There are a few well understood modes of accessibility for media which we need to address with high priority: captions, description, and transcript. Captions are a time based text equivalent to audio, audio is not interactive; and neither should the captions be. Adding interactivity to captions would break the semantic idea that they match the audio, and could end up being badly abused and confusing for the user, as well as introducing unnecessary security and social engineering issues. Captions should be as near as possible the exact equivalent of the audio, with adequate typography to be easily readable. Captions also belong to the media, and so if any branding is to be supplied then it should matched to the video content, not to the player, and it would be up to the content owner to supply the styling. Such branding should not be at the expense of readability. A similar argument would apply to subtitles.  The caption text needs to be available to assistive technology, but that does imply that the HTML author needs to get involved to make that happen.

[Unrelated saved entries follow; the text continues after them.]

Estimates, from a fitted model

# ML-estimated energy gap [eV]; ML-estimated bulk modulus [gigapascals]; ML-estimated formation enthalpy [eV/atom]
MgSiAs1.7P0.3, 1.84 69 -0.42
Cs2HfBr6, 4.20 12.6 -1.98
Be0.34Cu0.66O, 1.44 103 -1.51
DyP2BiO8, 4.40 94 -2.65
Eu2MoO6, 3.16 126 -2.96
GaEuAs2O8, 3.28 85 -2.14
La0.56Ba0.44ZnO3, 3.24 119 -2.39
TiSO4, 3.01 34.5 -2.23
HLaO2, 5.35 78 -2.81
Ga0.71In0.29Se, 1.71 32.0 -0.71
ZnNbTeS2, 1.01 45.4 -0.90
DyP2PtRhO9, 2.08 98 -2.25
tetragonal CsSe (I4/mcm), 2.06 13.7 -1.15
ZnCeLiAsP, 0.69 66 -1.04
B0.98Y0.02O0.7H1.6, 6.78 11.2 -0.93
Na2Si2Hg3S3.2Te4.8, 1.78 25.7 -0.48
Ga6Se10Mg, 2.50 44.2 -0.88
Ba4V2Ir6O21, 0.37 120 -1.85
cubic MgO0.96S0.04 (Fm-3m), 7.27 157 -3.08
AgScZrS4, 1.63 76 -1.58
Rb3Cs8Se6, 3.06 13.8 -1.31
SnCd0.1Hg2.9Se2Cl6, 2.90 19.3 -0.80
In0.53Ga0.37Al0.1As0.97N0.03, 0.87 68 -0.33
EuLu2S4, 1.89 73 -2.35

YAu8Zn2 in C2/m | ML-r2SCAN | electronic density of states at the Fermi level N(EF) 0.252 per eV per atom
SnGe₃O₈ in Immm, tellurium substitutional on germanium, optimal growth conditions for forming the defect | ML-r2SCAN with HSE06 band edges (remark: further charges may be stable) | formation energy at the VBM for charge state 0 2.50 eV
KGeIBr₂ in P2₁/m | ML-r2SCAN+rVV10 | predicted spin-orbit-corrected direct band-gap energy 2.36 eV
Y₂CoIrGa in Imm2 | ML-r2SCAN | T_ord (mean field) 288 K
AcNdSnRuO₆ in R3 | ML-r2SCAN (remark: 4f moments left out) | total magnetic moment per atom 0.000 μB per atom
CoI₂ in Ibam | ML-r2SCAN+rVV10 and r2SCAN | electron polaron mass 3.87 m_e
Ba2SrHf6Ga3CoAg2 in I4mm | ML-r2SCAN | interband part of Im ε(ω) at a photon energy of 1 eV 26.2
Ni₃Zn₂Mn₂ in R-3m | ML-r2SCAN | mean imaginary part of the interband dielectric function from 800 to 2500 nm 29.0
Y₄Zn₃In in I4/mmm | ML-r2SCAN | speed of longitudinal sound waves 4.43 km/s
SrB₃Mn₂Cr₂O₁₂ in C2 | ML-r2SCAN+U | predicted bandgap volume deformation potential αV -1.01 eV
MoPd₅Ag₂ in I4/mmm | ML-r2SCAN | lowest volume plasmon energy Ep 9.1 eV
ScS(100)/TiW(111) [bcc (111)] stack | ML-r2SCAN+rVV10 | shortest interatomic distance across the interface 2.34 Å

Now if you want to introduce interactive media into HTML5, without invoking the full SMIL model, then you could certainly define another kind of timed track, perhaps along the lines of ATVEF, which creates javascript events, and carries a payload which could be injected into the HTML DOM; this is quite powerful enough to do all the things you list and more, and I'd be happy to contribute to a debate on the pros and cons of such a model vs SMIL. However that debate should not be part of an accessibility discussion, and if we have it here I think there is a very real danger of derailing the whole concept of caption and subtitle support in HTML5.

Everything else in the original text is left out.